### TASK PROMPT
From the records below, transcribe only the lines running from the one with "At the DFT (PBE) level, CuPt-ordered" through the one with "According to DFT (PBEsol), WSi₂C₃". Keep both of those end lines.

++++ DATA RECORDS ++++

DFT results

At the EAM (force field) level, Ta4CuAg3Al4 in P2/m (remark: doubtful: it relaxed to a cell whose proportions differ from the given one's by over 8%) shows an atomic volume of 16.9 Å^3/atom.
First-principles data

According to hybrid DFT (HSE06), TiPtSe2Te2 (P-3m1) (at 1 GPa) has a calculated band gap of 0.00 eV.
At the DFT (PBEsol) level, Sc₂PBr (P4/mmm, #123) (8 GPa) shows a change in volume of -7.366 %.
At the DFT (PBE) level, TbNi₄Si (Cmmm, #65) (-1% (001) biaxial strain) shows a density of states within about 0.2 eV of the Fermi level of 1.395 states/eV per atom, a spin polarisation near the Fermi level of -56.63 %, a largest spin moment on one atom of 5.805 μB, an energy relative to the unstrained cell of 2.152 meV/atom and a mean in-plane stress, positive in tension of -2.606 GPa.
According to DFT (r2SCAN), brookite titanium(IV) oxide (Pbca, #61) (+3% (100) biaxial strain) (remark: without LO-TO splitting) has a highest zone-center phonon frequency of 819 cm⁻¹. In experiments on unstrained TiO2 (rutile, P42/mnm), the highest zone-centre phonon is 826 cm⁻¹ (Raman).
According to optB86b-vdW, KCu3MnS4 (P-43m) has a net magnetic moment of 0.33 μB per atom.
At the DFT (PBEsol) level, VHf₂TaO₈ (Cmm2, #35) shows a volume of 11.6 Å³ per atom.
According to MACE-MPA-0 (machine-learned potential), SrPbSn₂O₆ (Amm2, #38) has a shear modulus (Hill average) of 73.11 GPa and a Young's modulus (Hill average) of 183.0 GPa.
At the DFT (r2SCAN) level, kyanite (Al₂SiO₅) (P1̄, #2) shows a lattice constant a of 5.568 Å, a lattice constant b of 7.123 Å, a lattice constant c of 7.850 Å, a density of 3.671 g/cm³, a mean distance to the nearest neighbour of 1.717 Å and a shortest distance from Al to another atom of 1.819 Å. Experimentally, it has a = 7.126, b = 7.852, c = 5.572 Å (single crystal, single-crystal X-ray diffraction, on the paper's own axes) and a density of 3.62 g/cm³ (kyanite, single crystal).
According to DFT (PBEsol), SrLaFe₂O₆ (P4/mmm, #123) (uniaxial strain ε = -1% along [001]) has a lattice constant a of 3.814 Å, a lattice constant c of 7.544 Å, a density of 6.571 g/cm³, a mean distance to the nearest neighbour of 2.046 Å, a shortest distance from La to its first shell of neighbours of 2.633 Å and a longest distance from La to its first shell of neighbours of 2.697 Å.
At the DFT (PBE) level, CuPt-ordered In₂PAs (R3m, #160) (-1.5% (0001) biaxial strain) shows a strain normal to the (0001) plane of 0.859 %.
According to SevenNet-l3i5 (machine-learned potential), VGeSn (Fdd2, #43) (remark: without LO-TO splitting) has a highest zone-center phonon frequency of 273 cm⁻¹.
According to DFT (PBEsol), WSi₂C₃ (P3m1, #156) has a density of states within about 0.4 eV of the Fermi level of 0.263 states/eV per atom.
At the SevenNet-0 (machine-learned potential) level, TaNbAs₂P₂ (Cm, #8) (uniaxial strain ε = +1% along [001]) shows a volume of 17.5 Å³ per atom.
According to DFT (PBEsol), HgZn2SeTe2 (Imm2) has a calculated smallest direct gap of 0.196 eV.
At the DFT (PBE) level, CaCu5-type LaCo₅ (P6/mmm, #191) shows a volume of 14.5 Å³ per atom. As measured, it has a volume of 14.96 Å³/atom (diffraction).
According to DFT (r2SCAN), Ga3AlN4 (Cm) has a mean electron effective mass of 0.22 electron masses.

Mo3Si on Si(001), with segregated Sn was studied in r2SCAN with HSE06 band edges (remark: this method failed its lab check), where its electron barrier equals 0.48 eV and its hole barrier equals 0.64 eV.
the cubic ZrN (100)/tetragonal LaCuOS (001) contact was studied in r2SCAN+rVV10 with HSE06 band edges (remark: this method failed a lab check: a barrier's change between two metals on one substrate), where its electron barrier equals 0.96 eV and its hole barrier equals 1.89 eV.
Within r2SCAN with HSE06 band edges, Ru2B3 on top of c-BN (110) (remark: this method failed its lab check) is found to have an electron barrier of 2.65 eV and a hole barrier of 3.14 eV.
Mo (110) in contact with quartz-type SiO2 (0001) was studied in r2SCAN+rVV10 with HSE06 band edges, where its electron barrier equals 2.05 eV. In the lab, Mo on SiO2 (amorphous) shows a Schottky barrier for electrons of 3.4 eV (film, 300 K, photoelectric threshold, metal into oxide, internal photoemission).
the cubic ZrC (100)/cubic SrS (100) contact was studied in r2SCAN+rVV10 with HSE06 band edges (remark: this method failed a lab check: a barrier's change between two metals on one substrate), where its electron barrier equals 1.69 eV and its hole barrier equals 1.73 eV.
OsO2 on top of GaN (0001) was studied in r2SCAN with HSE06 band edges (remark: this method failed its lab check), where its electron barrier equals 1.72 eV and its hole barrier equals 1.43 eV.
the hexagonal Zn (0001)/tetragonal InGaSb2 (100) [zincblende (110)] contact was studied in r2SCAN+rVV10 with HSE06 band edges (remark: this method failed a lab check: a barrier's change between two metals on one substrate), where its electron barrier equals -0.01 eV and its hole barrier equals 0.12 eV.
Within r2SCAN with HSE06 band edges, α-FeSi2 on top of InGaAs2 (001) (remark: this method failed a lab check: a barrier's change between two contacts on one III–V crystal; this method failed a lab check: a barrier's change between two nitrides or other such compounds on Si or Ge) is found to have an electron barrier of -0.21 eV and a hole barrier of 0.73 eV.
Within r2SCAN with HSE06 band edges, RuO2 on 6H-SiC(0001) (remark: this method failed its lab check) is found to have an electron barrier of 1.95 eV and a hole barrier of 0.96 eV.
Within r2SCAN with HSE06 band edges, La5Si3 on top of Si (001), with Al segregated at the interface (remark: this method failed its lab check) is found to have an electron barrier of 0.37 eV and a hole barrier of 0.75 eV.
Within r2SCAN with HSE06 band edges, ErSi on top of Ga2AsP (001) (remark: this method failed a lab check: a barrier's change between two contacts on one III–V crystal; this method failed a lab check: a barrier's change between two nitrides or other such compounds on Si or Ge; 4f levels left out) is found to have an electron barrier of 0.65 eV and a hole barrier of 1.16 eV.
V4As3 on top of Ge (110) was studied in r2SCAN with HSE06 band edges (remark: this method failed its lab check), where its electron barrier equals 0.66 eV and its hole barrier equals -0.01 eV.
the cubic LaMg (100)/rhombohedral Sr2NI (10-11) contact was studied in r2SCAN+rVV10 with HSE06 band edges (remark: this method failed a lab check: a barrier's change between two metals on one substrate), where its electron barrier equals 0.17 eV and its hole barrier equals 2.63 eV.
Within r2SCAN with HSE06 band edges, La5Si3 on Si(001), with segregated Pt (remark: this method failed its lab check) is found to have an electron barrier of 0.41 eV and a hole barrier of 0.71 eV.
ZrAg on top of Ge (001) was studied in r2SCAN with HSE06 band edges (remark: this method failed its lab check), where its electron barrier equals 0.51 eV and its hole barrier equals 0.14 eV.
Within r2SCAN with HSE06 band edges, Ta3Au on top of GaAs (110) (remark: this method failed its lab check) is found to have an electron barrier of 0.53 eV and a hole barrier of 0.70 eV.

GGA-PBE predicts that CdMnSSe in P3m1, #156 (FM ordering) has a maximum spin magnetic moment on a single atom of 4.321 Bohr magnetons, a G_VRH of 15.26 GPa, a modulus of elasticity (Hill average) of 41.65 GPa, an elastic constant C11 of 72.03 GPa, an elastic constant C12 of 42.57 GPa and an elastic constant C13 of 37.29 GPa.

DFT-HSE06 run on LaP3O9 (C2221) finished: calculated lowest direct bandgap = 7.56 eV
DFT-HSE06 run on Ca2(CN2)F2 (P-3m1) finished: calculated lowest direct bandgap = 5.44 eV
First-principles data

Crystal, System, Functional, Mean Bader net atomic charge on scandium [e], Mean Bader net atomic charge on hafnium [e], Mean Bader net atomic charge on zirconium [e], Mean Bader net atomic charge on oxygen [e]
"Pca2₁ Hf₀.₅Zr₀.₅O₂ with 6.25% Sc on cation sites, compensated by vacancies on 1.56% of O sites", "(001) film, εxx = εyy = +2%, single SQS cell (Hf₁₅Zr₁₅Sc₂O₆₃)", r2SCAN+rVV10, 2.12, 2.73, 2.69, -1.36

First-principles data

When H at an interstitial site (H$_\text{i}$) in tetragonal GeO$_{2}$ (charge +1, Cs symmetry, atom: the defect's H, with 1 O as neighbours) is calculated with DFT (r2SCAN), the ω$_{E}$ (stiffest axis, all other atoms clamped) is 3194 cm⁻¹, the middle principal Einstein frequency of the atom with the rest of the lattice held fixed is 1251 cm⁻¹ and the Einstein wavenumber along the softest principal axis (all other atoms fixed) is 905 cm⁻¹.

We ran DFT-PBEsol on perovskite (SrTiO$_{3}$)_4 containing 1 substitutional Hf at Ti positions (biaxially strained (111) film, ε = 0%, space group P1) (remark: not checked against measurements; for one orientation of the dopants) and found that its total-energy difference (strained minus stress-free cell) is 0.8 meV per formula unit and its average in-plane stress σ$_{avg}$ (> 0 for tension) is 0.1 GPa.

When SiCl$_{4}$/fluorinated β-Ga$_{2}$O$_{3}$(010) (F_t 2.9 nm⁻², F_br 8.7 nm⁻²) (coverage 0.73 per nm², reacted: split into SiCl3 (on F) and Cl (on Ga), 1 Si-Cl bond opened) is calculated with HSE06-D3//r2SCAN+rVV10 (remark: not checked against measurements; the surface is metastable, as it has a lower form; other products may be lower), the reactive adsorption energy E$_{ads}$ vs. gas-phase adsorbate (more negative = stronger binding) is -1.47 eV.

When H atom transfer from adsorbed TaHF$_{4}$ to the Al-terminated Al$_{3}$Ta(110) surface, leaving TaF$_{4}$* is calculated with r2SCAN+rVV10//rev-vdW-DF2 (remark: this method puts whole depositions too far uphill), the reaction energy with each species adsorbed separately is 0.38 eV.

++++

### OUTPUT BELOW
At the DFT (PBE) level, CuPt-ordered In₂PAs (R3m, #160) (-1.5% (0001) biaxial strain) shows a strain normal to the (0001) plane of 0.859 %.
According to SevenNet-l3i5 (machine-learned potential), VGeSn (Fdd2, #43) (remark: without LO-TO splitting) has a highest zone-center phonon frequency of 273 cm⁻¹.
According to DFT (PBEsol), WSi₂C₃ (P3m1, #156) has a density of states within about 0.4 eV of the Fermi level of 0.263 states/eV per atom.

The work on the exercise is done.